Server processes batch and updates Redis with latest position.
Kafka receives all points for trip reconstruction.
11. Scaling Considerations
Geographic Sharding
Shard by city/region:
US-West: San Francisco, Los Angeles, Seattle
US-East: New York, Boston, Miami
Europe: London, Paris, Berlin
Asia: Mumbai, Delhi, Singapore
Each region has:
- Independent matching service
- Local Redis cluster for driver locations
- Local trip database
- Independent surge computation
Cross-region: Only user accounts are global.
Trips are always local to a city.
Redis Cluster for Geospatial
Partition by city:
Redis Cluster 1: drivers:sf:available, drivers:la:available
Redis Cluster 2: drivers:nyc:available, drivers:bos:available
Within a city, all available drivers in ONE Redis GEO set.

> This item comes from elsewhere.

[DFT-PBEsol] Rh3InPb2 (Cmmm): net magnetic moment μ = 0.00 μB/atom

GEORADIUS is fast: ~1ms for 50 results in a 5km radius.
12. Key Tradeoffs
| Decision | Option A | Option B | Our Choice |
|---|---|---|---|
| Location protocol | HTTP (simple) | WebSocket/UDP (fast) | WebSocket |
| Geospatial index | PostGIS | Redis GEO | Redis GEO |
| Matching | Global optimization | Greedy nearest | Scored greedy |
| Surge computation | Real-time per request | Periodic batch | Periodic (2min) |
| ETA | Static road distance | ML + traffic | ML + traffic |
| Location batching | Every update (4s) | Batched (20s) | Batched |
| Trip database | Global single DB | Per-city sharding | Per-city |
13. Failure Scenarios and Mitigations
Scenario Mitigation
------------------------------------------------------------------------
Redis GEO failure Fallback to PostgreSQL/PostGIS (higher latency)
Driver location stale 30-second TTL auto-removes stale entries
No drivers available Expand search radius; show "no drivers" with ETA
Matching service overload Queue ride requests; process FIFO
Payment failure after trip Retry payment; hold trip in "payment_pending"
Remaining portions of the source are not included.